Exercise instructions ▸ Copy out each line containing "conduction" from the entries below.

#####

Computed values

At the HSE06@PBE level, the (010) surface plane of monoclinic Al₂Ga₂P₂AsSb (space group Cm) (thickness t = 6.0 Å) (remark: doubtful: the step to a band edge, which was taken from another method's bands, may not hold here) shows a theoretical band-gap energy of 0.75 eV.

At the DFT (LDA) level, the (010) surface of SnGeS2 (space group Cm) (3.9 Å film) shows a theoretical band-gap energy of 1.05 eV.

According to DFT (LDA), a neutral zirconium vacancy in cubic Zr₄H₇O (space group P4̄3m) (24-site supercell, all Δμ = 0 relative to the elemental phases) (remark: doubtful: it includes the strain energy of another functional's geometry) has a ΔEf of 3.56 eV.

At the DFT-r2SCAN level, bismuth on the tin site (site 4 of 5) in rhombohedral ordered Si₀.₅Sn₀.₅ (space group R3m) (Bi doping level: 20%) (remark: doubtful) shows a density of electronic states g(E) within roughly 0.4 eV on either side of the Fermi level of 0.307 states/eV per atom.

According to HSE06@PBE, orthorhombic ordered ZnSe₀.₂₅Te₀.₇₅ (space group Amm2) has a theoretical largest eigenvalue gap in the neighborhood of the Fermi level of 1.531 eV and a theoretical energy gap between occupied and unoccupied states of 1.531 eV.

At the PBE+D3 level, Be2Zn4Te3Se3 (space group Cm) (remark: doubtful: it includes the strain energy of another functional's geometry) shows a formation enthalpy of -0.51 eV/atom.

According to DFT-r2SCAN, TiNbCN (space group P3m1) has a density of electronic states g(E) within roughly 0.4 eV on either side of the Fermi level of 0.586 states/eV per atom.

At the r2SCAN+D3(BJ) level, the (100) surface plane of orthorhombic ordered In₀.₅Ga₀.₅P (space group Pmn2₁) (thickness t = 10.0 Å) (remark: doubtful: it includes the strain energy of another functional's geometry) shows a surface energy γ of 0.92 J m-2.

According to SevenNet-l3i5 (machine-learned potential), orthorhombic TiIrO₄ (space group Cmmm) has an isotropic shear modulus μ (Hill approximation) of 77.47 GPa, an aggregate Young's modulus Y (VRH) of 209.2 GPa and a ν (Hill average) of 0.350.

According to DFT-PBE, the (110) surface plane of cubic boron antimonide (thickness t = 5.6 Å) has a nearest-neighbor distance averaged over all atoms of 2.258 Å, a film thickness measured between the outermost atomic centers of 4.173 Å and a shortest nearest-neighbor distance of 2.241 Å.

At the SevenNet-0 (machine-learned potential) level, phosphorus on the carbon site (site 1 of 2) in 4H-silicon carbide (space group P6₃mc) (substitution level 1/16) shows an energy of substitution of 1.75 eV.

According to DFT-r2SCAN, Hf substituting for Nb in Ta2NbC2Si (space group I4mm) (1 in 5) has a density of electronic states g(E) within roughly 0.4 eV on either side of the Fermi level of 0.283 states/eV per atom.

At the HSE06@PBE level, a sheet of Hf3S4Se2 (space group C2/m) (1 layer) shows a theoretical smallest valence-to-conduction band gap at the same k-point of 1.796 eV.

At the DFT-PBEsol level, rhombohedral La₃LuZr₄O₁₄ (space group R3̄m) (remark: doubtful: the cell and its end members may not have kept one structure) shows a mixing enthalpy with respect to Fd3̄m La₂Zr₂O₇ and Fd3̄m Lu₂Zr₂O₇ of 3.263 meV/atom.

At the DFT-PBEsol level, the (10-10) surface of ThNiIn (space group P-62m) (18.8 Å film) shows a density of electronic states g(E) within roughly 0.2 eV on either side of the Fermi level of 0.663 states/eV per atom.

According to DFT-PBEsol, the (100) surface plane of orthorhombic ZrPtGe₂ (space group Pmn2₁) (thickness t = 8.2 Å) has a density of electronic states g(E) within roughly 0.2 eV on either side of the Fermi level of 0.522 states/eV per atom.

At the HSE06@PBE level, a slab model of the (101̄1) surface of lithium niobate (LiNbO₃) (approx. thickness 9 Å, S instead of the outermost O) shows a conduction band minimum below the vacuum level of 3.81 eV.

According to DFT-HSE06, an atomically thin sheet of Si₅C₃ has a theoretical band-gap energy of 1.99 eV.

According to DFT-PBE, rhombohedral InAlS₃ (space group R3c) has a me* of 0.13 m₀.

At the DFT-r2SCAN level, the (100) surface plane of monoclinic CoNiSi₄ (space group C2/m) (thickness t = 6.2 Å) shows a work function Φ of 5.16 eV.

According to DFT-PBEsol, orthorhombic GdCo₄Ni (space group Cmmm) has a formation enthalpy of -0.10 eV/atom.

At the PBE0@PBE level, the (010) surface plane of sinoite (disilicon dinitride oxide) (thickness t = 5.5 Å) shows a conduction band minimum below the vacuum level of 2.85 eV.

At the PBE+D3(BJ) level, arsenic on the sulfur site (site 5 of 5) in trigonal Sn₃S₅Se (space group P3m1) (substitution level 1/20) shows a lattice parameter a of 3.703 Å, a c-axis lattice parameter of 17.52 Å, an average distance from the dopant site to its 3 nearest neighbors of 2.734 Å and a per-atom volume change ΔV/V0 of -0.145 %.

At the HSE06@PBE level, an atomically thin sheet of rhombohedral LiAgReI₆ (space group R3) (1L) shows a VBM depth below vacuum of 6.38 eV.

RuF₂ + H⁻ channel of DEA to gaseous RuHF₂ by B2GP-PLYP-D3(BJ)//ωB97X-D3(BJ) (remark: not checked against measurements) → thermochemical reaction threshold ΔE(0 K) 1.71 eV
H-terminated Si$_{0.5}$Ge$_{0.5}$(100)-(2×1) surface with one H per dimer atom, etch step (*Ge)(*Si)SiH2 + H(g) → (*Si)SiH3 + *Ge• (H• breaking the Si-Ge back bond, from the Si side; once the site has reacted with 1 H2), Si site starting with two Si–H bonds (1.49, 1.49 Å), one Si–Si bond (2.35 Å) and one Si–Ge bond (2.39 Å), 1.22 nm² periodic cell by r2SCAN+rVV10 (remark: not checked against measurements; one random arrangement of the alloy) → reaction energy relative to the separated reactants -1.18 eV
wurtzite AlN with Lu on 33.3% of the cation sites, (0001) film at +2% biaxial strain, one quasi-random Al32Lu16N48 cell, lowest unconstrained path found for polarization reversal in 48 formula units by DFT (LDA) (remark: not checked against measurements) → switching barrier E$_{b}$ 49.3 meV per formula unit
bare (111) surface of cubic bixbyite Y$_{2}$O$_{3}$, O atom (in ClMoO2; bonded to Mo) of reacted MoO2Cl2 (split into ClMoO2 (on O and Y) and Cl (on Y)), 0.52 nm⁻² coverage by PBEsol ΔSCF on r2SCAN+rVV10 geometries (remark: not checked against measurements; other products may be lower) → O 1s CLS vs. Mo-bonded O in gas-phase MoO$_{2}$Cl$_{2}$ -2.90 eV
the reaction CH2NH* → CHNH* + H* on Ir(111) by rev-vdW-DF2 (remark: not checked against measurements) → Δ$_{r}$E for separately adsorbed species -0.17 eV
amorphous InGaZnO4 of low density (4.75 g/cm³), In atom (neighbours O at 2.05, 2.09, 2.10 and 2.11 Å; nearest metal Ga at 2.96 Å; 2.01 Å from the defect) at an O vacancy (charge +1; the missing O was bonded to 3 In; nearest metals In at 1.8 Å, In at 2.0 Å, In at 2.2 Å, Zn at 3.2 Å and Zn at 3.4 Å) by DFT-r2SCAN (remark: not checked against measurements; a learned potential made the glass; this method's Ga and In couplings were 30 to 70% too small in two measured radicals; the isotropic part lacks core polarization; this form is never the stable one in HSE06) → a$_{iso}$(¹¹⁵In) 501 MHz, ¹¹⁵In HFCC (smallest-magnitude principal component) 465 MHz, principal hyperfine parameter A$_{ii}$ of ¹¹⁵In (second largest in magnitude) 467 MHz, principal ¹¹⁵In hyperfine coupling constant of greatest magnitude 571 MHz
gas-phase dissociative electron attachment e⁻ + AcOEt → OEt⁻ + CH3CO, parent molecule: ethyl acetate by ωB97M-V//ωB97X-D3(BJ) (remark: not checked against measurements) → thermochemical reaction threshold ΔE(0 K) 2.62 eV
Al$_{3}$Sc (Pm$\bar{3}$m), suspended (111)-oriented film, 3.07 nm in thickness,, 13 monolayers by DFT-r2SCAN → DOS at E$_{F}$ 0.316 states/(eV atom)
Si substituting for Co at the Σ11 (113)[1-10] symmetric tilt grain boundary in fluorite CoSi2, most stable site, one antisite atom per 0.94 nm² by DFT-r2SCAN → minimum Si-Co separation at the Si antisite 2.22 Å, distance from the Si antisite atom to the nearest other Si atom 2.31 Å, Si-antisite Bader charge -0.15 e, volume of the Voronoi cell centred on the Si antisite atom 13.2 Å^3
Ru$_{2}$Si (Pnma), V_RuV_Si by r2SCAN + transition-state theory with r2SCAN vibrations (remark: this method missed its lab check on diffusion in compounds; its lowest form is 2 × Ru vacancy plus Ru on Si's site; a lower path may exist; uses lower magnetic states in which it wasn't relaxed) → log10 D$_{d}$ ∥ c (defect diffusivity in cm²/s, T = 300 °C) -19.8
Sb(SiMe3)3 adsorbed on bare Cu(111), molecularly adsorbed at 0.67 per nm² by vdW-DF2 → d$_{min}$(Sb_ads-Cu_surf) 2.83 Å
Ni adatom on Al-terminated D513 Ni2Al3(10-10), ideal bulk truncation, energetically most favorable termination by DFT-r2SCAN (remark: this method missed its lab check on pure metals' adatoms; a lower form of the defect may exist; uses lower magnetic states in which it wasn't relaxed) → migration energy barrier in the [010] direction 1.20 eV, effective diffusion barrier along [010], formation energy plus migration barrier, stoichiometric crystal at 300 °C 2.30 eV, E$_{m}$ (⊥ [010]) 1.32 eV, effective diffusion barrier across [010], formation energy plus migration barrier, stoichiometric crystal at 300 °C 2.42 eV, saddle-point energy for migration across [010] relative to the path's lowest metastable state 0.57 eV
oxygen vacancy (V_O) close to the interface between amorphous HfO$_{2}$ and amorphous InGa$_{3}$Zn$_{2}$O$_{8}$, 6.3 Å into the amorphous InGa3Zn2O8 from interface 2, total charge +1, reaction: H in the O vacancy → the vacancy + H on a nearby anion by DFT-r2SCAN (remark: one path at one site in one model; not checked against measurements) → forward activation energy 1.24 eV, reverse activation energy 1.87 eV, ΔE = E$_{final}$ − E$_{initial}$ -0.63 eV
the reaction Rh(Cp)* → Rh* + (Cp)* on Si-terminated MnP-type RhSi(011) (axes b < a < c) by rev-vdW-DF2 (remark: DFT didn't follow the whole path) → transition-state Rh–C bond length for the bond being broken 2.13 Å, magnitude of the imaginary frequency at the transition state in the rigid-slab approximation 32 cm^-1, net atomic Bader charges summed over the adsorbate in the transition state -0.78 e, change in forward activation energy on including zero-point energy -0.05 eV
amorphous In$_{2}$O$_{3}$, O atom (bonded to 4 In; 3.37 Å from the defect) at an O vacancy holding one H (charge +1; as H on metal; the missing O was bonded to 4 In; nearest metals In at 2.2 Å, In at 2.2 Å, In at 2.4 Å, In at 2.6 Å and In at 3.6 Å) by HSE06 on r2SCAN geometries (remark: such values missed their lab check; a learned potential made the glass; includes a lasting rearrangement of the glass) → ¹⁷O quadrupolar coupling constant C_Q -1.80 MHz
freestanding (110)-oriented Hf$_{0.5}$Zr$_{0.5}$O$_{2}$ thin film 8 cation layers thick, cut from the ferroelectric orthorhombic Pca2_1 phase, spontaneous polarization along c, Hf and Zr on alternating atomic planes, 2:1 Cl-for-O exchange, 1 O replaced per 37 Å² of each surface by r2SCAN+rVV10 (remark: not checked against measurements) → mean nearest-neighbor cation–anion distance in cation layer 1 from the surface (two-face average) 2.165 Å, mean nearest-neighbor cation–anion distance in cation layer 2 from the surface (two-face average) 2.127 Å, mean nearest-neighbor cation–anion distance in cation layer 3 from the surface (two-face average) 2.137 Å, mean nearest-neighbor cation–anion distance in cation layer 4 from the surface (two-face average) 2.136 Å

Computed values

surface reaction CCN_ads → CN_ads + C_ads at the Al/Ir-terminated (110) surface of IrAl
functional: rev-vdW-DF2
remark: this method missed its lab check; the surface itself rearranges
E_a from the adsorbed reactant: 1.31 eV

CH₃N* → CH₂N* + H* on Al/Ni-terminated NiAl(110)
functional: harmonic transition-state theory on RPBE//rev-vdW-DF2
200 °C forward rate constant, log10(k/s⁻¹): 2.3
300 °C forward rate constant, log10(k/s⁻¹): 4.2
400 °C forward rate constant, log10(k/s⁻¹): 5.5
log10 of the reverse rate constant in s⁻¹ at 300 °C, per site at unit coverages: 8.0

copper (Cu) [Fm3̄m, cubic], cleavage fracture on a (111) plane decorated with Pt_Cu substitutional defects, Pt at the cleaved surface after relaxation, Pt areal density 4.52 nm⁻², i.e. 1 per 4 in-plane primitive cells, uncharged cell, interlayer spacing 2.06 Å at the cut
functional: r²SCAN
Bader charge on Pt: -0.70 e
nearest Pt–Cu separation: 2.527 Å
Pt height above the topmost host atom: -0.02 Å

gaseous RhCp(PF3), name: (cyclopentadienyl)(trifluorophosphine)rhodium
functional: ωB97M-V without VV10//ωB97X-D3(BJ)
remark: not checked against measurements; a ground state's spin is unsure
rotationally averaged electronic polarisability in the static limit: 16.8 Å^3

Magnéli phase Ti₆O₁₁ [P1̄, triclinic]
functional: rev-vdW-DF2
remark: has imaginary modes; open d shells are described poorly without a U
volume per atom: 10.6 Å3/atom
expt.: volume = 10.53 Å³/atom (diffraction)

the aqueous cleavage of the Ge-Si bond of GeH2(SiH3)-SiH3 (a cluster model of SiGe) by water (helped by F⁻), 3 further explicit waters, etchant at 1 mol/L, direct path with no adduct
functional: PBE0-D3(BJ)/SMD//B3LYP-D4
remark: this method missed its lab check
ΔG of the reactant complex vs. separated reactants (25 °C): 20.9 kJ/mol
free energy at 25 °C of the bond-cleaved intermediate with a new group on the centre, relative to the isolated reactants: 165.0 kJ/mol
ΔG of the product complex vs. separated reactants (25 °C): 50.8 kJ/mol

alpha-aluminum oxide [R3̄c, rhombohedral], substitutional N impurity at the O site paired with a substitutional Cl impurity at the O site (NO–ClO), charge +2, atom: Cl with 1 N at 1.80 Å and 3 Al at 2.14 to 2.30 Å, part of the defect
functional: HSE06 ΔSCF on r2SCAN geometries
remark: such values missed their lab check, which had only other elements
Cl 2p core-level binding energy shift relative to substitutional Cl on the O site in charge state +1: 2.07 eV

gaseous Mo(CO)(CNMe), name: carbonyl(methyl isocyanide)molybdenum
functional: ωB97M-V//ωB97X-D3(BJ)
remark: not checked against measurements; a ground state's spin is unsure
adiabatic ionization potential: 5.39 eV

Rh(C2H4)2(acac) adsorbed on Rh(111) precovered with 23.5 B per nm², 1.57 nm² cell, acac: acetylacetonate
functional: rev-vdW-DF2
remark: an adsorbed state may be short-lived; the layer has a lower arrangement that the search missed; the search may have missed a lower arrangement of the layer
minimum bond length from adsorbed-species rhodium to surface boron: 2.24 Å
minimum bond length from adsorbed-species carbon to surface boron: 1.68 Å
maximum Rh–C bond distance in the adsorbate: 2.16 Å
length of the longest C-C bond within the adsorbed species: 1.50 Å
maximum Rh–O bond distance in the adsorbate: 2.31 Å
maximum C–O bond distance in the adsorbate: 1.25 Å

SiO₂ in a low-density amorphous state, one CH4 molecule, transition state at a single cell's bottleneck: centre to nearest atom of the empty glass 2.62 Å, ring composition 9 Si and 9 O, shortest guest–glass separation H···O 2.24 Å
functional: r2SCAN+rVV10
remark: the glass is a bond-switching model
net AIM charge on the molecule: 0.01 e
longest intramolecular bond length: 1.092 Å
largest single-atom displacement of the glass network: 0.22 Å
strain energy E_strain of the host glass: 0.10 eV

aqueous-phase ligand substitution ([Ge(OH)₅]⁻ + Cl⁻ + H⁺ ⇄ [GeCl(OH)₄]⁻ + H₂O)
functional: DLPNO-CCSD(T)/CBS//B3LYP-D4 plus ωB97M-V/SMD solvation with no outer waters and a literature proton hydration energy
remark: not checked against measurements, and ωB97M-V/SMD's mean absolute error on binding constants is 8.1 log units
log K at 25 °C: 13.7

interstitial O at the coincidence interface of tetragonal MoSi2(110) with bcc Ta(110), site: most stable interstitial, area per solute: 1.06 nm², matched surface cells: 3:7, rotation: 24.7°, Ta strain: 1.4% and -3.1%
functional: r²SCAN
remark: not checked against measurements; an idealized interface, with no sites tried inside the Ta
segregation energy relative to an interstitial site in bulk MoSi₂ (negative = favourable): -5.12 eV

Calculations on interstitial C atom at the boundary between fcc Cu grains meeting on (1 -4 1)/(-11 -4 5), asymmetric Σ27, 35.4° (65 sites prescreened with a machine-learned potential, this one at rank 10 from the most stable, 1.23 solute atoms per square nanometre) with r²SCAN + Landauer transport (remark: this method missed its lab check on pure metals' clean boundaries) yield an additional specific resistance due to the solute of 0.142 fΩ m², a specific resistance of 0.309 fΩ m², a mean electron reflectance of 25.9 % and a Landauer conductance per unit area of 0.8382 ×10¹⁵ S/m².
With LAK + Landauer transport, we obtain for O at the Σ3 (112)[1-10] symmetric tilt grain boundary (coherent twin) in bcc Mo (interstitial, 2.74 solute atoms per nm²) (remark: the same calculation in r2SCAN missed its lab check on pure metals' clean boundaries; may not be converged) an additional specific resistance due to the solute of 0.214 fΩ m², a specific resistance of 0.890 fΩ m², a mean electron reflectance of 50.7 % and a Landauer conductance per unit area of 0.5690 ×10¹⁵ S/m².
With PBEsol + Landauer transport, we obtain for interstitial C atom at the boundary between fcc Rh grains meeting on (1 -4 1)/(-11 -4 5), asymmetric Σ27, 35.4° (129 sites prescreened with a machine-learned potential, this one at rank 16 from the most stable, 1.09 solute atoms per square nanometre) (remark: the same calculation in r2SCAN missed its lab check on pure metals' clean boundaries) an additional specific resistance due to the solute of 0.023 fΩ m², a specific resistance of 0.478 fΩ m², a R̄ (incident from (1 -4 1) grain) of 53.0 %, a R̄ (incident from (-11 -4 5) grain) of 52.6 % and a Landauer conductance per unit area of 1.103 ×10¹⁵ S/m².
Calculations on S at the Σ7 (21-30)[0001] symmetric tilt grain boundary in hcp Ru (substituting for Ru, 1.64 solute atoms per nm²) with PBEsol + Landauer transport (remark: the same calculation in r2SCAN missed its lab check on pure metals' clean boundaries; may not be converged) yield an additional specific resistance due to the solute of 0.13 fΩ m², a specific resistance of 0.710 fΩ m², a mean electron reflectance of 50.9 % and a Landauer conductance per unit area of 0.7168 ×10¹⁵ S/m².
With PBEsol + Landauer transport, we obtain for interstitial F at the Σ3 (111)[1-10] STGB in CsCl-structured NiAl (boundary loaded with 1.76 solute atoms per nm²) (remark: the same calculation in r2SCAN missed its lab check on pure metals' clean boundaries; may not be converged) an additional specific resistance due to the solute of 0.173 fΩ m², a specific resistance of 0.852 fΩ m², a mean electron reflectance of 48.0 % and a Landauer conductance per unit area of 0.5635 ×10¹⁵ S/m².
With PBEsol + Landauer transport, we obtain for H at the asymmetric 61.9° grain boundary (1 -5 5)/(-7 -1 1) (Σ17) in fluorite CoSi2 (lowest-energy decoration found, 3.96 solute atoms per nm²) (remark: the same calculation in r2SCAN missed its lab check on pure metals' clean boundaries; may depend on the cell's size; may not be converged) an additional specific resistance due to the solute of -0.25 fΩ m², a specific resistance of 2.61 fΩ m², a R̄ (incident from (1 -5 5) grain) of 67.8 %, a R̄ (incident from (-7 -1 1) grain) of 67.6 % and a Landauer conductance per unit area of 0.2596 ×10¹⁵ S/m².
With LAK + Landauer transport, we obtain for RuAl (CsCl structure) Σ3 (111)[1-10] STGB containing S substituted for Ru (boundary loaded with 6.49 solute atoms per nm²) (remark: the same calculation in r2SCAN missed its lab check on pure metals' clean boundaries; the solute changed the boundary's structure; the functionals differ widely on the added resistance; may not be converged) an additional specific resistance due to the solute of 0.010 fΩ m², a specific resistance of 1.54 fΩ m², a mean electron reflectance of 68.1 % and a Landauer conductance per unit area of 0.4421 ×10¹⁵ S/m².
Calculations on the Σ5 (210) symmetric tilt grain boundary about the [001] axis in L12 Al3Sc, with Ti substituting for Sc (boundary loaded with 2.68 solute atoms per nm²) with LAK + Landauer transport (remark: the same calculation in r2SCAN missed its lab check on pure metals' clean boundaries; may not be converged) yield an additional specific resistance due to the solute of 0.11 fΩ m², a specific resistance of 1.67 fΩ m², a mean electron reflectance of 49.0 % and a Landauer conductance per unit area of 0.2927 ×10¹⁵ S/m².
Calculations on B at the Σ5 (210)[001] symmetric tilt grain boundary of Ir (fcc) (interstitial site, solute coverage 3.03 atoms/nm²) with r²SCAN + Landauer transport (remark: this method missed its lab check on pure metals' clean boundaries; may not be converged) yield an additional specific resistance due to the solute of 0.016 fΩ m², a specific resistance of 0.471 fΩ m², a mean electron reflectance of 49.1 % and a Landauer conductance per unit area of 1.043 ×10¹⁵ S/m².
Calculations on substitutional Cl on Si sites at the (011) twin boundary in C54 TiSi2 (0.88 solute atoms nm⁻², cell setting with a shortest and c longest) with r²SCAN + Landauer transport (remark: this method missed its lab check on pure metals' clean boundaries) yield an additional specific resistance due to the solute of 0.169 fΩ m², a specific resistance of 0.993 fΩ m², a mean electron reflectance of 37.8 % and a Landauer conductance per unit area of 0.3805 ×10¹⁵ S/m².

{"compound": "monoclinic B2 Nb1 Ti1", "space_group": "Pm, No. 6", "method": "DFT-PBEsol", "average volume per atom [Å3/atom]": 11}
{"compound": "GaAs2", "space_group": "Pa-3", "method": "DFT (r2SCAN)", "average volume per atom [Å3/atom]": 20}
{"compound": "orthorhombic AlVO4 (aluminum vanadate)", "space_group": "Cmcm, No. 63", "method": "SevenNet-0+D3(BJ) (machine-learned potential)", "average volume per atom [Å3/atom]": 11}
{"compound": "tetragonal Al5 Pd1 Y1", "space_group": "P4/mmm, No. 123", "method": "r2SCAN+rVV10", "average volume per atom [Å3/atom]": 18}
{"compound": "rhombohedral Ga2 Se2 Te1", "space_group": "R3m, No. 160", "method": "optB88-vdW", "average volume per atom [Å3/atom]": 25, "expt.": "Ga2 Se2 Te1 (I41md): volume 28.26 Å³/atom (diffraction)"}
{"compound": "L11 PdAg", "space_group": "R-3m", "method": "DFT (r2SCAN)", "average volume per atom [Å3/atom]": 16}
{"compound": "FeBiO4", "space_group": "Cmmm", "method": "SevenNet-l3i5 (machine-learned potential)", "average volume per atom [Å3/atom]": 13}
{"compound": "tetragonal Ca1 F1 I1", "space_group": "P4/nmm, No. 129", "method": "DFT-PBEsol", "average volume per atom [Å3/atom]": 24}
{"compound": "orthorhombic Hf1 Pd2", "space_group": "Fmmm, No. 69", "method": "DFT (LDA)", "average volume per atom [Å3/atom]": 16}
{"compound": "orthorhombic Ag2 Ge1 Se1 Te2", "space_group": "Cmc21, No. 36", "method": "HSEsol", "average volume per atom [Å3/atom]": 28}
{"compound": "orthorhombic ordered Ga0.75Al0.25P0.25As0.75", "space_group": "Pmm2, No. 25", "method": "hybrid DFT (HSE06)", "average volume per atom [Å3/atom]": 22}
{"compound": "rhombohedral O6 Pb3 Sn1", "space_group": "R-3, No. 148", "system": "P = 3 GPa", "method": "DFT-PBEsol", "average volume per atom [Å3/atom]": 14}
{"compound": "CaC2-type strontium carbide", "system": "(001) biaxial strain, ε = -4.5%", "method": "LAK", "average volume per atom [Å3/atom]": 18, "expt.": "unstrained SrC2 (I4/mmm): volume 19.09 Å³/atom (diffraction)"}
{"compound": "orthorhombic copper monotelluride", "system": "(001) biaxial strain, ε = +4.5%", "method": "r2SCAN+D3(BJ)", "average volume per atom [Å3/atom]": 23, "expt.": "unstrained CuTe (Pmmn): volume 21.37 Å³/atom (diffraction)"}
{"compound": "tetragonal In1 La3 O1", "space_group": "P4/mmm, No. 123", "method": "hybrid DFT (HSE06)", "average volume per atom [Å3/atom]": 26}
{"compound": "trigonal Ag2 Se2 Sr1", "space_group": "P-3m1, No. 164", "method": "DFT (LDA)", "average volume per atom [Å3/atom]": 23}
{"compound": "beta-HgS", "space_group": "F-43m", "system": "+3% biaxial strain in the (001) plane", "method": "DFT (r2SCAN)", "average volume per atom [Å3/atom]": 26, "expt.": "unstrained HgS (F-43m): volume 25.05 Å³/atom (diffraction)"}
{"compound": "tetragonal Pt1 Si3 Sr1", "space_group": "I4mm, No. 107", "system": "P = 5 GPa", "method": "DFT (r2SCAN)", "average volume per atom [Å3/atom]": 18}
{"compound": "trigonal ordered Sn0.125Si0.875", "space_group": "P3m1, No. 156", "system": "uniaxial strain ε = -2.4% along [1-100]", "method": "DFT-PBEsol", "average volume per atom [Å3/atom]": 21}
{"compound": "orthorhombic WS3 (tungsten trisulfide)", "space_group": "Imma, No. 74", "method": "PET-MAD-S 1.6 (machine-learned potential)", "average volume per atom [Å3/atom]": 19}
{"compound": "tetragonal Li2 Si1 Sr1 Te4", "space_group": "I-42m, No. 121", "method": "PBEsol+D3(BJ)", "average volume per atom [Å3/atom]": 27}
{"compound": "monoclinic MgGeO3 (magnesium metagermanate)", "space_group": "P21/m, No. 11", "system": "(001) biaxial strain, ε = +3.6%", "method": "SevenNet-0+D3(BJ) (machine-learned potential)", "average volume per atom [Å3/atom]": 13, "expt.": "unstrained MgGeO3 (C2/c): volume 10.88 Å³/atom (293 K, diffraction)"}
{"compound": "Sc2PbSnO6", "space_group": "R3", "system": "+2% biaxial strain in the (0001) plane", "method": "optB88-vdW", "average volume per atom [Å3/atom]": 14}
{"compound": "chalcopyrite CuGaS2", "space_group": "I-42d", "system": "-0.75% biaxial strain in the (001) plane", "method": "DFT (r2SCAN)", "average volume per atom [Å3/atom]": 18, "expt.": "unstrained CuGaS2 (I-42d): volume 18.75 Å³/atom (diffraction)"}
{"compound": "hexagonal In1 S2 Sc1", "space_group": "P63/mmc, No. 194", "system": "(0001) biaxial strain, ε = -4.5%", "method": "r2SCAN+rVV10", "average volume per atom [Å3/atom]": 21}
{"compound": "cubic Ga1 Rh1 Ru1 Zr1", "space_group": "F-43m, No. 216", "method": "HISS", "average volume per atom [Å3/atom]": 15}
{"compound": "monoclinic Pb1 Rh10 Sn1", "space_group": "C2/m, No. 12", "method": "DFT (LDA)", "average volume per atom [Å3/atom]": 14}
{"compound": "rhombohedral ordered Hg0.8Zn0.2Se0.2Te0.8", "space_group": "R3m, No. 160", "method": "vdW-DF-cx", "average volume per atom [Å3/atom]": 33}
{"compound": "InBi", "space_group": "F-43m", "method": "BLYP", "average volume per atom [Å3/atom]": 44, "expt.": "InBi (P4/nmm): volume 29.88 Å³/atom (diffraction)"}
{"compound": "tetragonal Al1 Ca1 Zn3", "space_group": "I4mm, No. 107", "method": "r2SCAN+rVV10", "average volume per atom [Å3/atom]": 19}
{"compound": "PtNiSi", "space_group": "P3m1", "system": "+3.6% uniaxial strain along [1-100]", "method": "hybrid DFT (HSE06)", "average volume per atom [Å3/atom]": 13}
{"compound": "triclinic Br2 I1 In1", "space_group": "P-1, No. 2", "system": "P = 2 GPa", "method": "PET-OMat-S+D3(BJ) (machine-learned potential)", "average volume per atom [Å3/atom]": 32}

#####

Answer to this exercise ▸
At the HSE06@PBE level, a sheet of Hf3S4Se2 (space group C2/m) (1 layer) shows a theoretical smallest valence-to-conduction band gap at the same k-point of 1.796 eV.
At the HSE06@PBE level, a slab model of the (101̄1) surface of lithium niobate (LiNbO₃) (approx. thickness 9 Å, S instead of the outermost O) shows a conduction band minimum below the vacuum level of 3.81 eV.
At the PBE0@PBE level, the (010) surface plane of sinoite (disilicon dinitride oxide) (thickness t = 5.5 Å) shows a conduction band minimum below the vacuum level of 2.85 eV.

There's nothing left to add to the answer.